Artificial intelligence has this in itself that the effectiveness of developed algorithms depends on what data was used to teach them. This problem was noticed in the case of face recognition algorithms that coped well with white men’s photos. In the case of women with dark skin complexion, the same algorithms were much worse. That’s why IBM has prepared a new photo database that will be used to teach this type of algorithm.
This problem was noticed and publicized by Joy Buolamwini from M.I.T. Media Lab. The researcher, well-known among researchers, decided to check how artificial intelligence algorithms deal with the recognition of people in the pictures. Photographs that were used during the experiment were of good quality and well-lit. However, the algorithms studied were to determine the gender of the person in the picture. It turned out that the algorithms prepared by IBM, Microsoft and Face ++ had no problem determining the gender of white men. The error was only 1%. For women of the same complexion the error increased to 7%. For dark-skinned men, 12% of the decisions were wrong, and for dark-skinned women the error increased to 35%. The conclusion from this study was very simple.

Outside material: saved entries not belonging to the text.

When ordered Ba3Si0.5Ge0.5O (space group I-42m) (+1.5% uniaxial strain along [110]) is calculated with mBEEF, the E(ε) − E(0) is 0.892 meV per atom and the uniaxial normal stress (compression negative) is 0.756 GPa.
When KSbF6 (space group Fm-3m) (+1.5% uniaxial strain along [001], other dimensions held) is calculated with r2SCAN meta-GGA, the average electron effective mass is 1.08 m0.
When Li2CN2 (space group I4/mmm) (-0.5% biaxial strain in the (001) plane) is calculated with GGA-PBEsol, the computed electronic band gap is 3.7 eV.
We ran r2SCAN meta-GGA on Ba7Y3O2 (space group Cmmm) (remark: doubtful: it relaxed to a cell whose proportions differ from the given one's by over 8%) and found that its E_f is -0.7 eV per atom.
We ran EAM (force field) on Ta2MoCo9 (space group R3m) and found that its G_H is 55.50 GPa, its VRH-averaged elastic modulus E is 152.1 GPa, its elastic constant C11 is 277.7 GPa, its elastic constant C12 is 191.3 GPa, its elastic constant C13 is 125.5 GPa and its elastic constant C33 is 316.3 GPa.
When ordered Cd0.75Hg0.25S (space group Amm2) (-0.75% biaxial strain in the (010) plane) is calculated with HSE06 hybrid DFT, the V/N is 27 Å³/atom.
When Cu3NbS3Se (space group R3m) is calculated with PET-OMat-S (machine-learned potential), the G_H is 24.49 GPa, the VRH-averaged elastic modulus E is 60.67 GPa, the elastic constant C11 is 68.49 GPa, the elastic constant C12 is 19.31 GPa, the elastic constant C13 is 27.07 GPa and the elastic constant C33 is 64.64 GPa.
We ran Stillinger-Weber (force field) on ordered Cd0.5Hg0.25Zn0.25S (space group Pm) (Pm order with 46% unlike pairs) and found that its V/N is 24 Å³/atom.
We ran r²SCAN+rVV10 on FeRu3 (space group I4/mmm) (remark: not the ground state) and found that its magnetic moment is 0.5 μB/atom.
When Cr5Ru3 (space group Cmmm) is calculated with GGA-PBEsol, the lowest zone-center optical phonon frequency (negative if imaginary) is -105.9 cm-1.
We ran SevenNet-l3i5 (machine-learned potential) on Ti2VCr2N5 (space group R3m) and found that its V/N is 9 Å³/atom.
When CaMgCu2As2 (space group P-3m1) (on the lattice of CaMgCu2P2) is calculated with r2SCAN meta-GGA, the density of states within about 0.2 eV of the Fermi energy is 0.063 states/eV per atom.
When Al3P2As (space group C2/m) (C2/m order) is calculated with rVV10, the computed electronic band gap is 0.0 eV.
When As4SeO7 (space group P-1) is calculated with rev-vdW-DF2 (remark: doubtful), the average electron effective mass is 1.34 m0.
When CrSn12 (space group Im-3) is calculated with r2SCAN meta-GGA, the E_f is 0.2 eV per atom.
When C3Si2 (space group Imma) is calculated with GGA-PBEsol, the V/N is 10 Å³/atom.
We ran MACE-MPA-0 (machine-learned potential) on HfTi2Se6 (space group C2/m) (-2.4% biaxial strain in the (001) plane) and found that its E(ε) − E(0) is 6.415 meV per atom and its ⟨σ_∥⟩ (tension positive) is -1.769 GPa.
When K2NaTa3O9 (space group P-3m1) is calculated with HSE06+BSE, the n(589 nm) with excitonic effects is 2.336.
When Pb2SnZnTe4 (space group P4/mmm) (at 8 GPa) is calculated with GGA-PBEsol, the V/N is 27 Å³/atom.
When Lu2V2O7 (Fd-3m) is measured, the net moment is 0.176 μB/atom (at 5 K, by magnetisation measurements, on a polycrystal). We ran vdW-DF2 on pyrochlore Lu2V2O7 (space group Fd-3m) (at 8 GPa) and found that its magnetic moment is 0.2 μB/atom.
When Ru3NiGa4 (space group R-3m) is calculated with GGA-PBEsol, the density of states within about 0.2 eV of the Fermi energy is 0.334 states/eV per atom.
We ran PET-OMat-S (machine-learned potential) on Na3Ag3Zn2NiO6 (space group P31m) and found that its G_H is 11.65 GPa, its VRH-averaged elastic modulus E is 32.78 GPa, its elastic constant C11 is 95.11 GPa, its elastic constant C12 is 59.39 GPa, its elastic constant C13 is 34.29 GPa and its elastic constant C33 is 89.22 GPa.
We ran r2SCAN meta-GGA on CdMnSe2 (space group Cm) (-0.8% biaxial strain in the (001) plane) and found that its magnetic moment is 0.0 μB/atom.
We ran rev-vdW-DF2 on CuO2F (space group C222_1) (-3% biaxial strain in the (001) plane) and found that its V/N is 10 Å³/atom.
When Pb3SnSeSTe2 (space group Pm) (Pm order with 20% unlike pairs) is calculated with vdW-DF3-opt1 (remark: doubtful: it includes the strain energy of another functional's geometry), the ΔE relative to the Pm ordered structure (40% unlike pairs) is -2.751 meV per atom.
When ordered Sr0.2Ba0.8O (space group C2/m) is calculated with HSE06 hybrid DFT, the computed electronic band gap is 3.5 eV.
We ran PBEsol+DMFT on Sr2CoH5 (space group I4mm) and found that its largest long-lived d-shell local moment in the paramagnetic state is 0.129 Bohr magnetons and its largest instantaneous d-shell moment m_inst is 1.222 Bohr magnetons.
We ran AM05 on Mn3ZnC2 (space group P63/mmc) (spins ferromagnetic) and found that its density of states within about 0.4 eV of the Fermi energy is 0.619 states/eV per atom, its near-E_F spin polarization is -9.27 % and its highest spin magnetic moment among all atomic sites is 1.944 Bohr magnetons.
We ran r2SCAN meta-GGA on KAu2P (space group I-42d) and found that its V/N is 31 Å³/atom.
When W2VSnS8 (space group P3m1) is calculated with DFT-LDA, the density of states within about 0.4 eV of the Fermi energy is 0.427 states/eV per atom, the near-E_F spin polarization is 9.98 % and the highest spin magnetic moment among all atomic sites is 0.704 Bohr magnetons.
When Ti4CoCu3 (space group I4mm) (-1.6% biaxial strain in the (001) plane) is calculated with r2SCAN meta-GGA, the V/N is 14 Å³/atom.
We ran r²SCAN+D3(BJ) on Zr3S3Se2Te (space group Cm) (-3% biaxial strain in the (001) plane) and found that its largest Se–ligand distance in the first coordination shell is 2.693 Å and its relative change in the (001) interplanar spacing is 1.610 %.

Artificial intelligence can be “racist” if it is taught poorly selected data
This problem is very well-known to people who deal with machine learning on a daily basis. This is about dealing with unevenly differentiated data that is used to teach models of artificial intelligence. Tested algorithms for face recognition performed best with white men because they dominated among the images used to teach individual algorithms. That’s why IBM released a new database a few days ago that contains over a million photos of different people. At the same time, the company made sure that the photographs presented people with different skin tones and that representatives of various countries would be included in the database. The second database contains photos of 36,000 people, which can be used to test previously learned algorithms. Also in this case, IBM made sure that the data was appropriately diversified.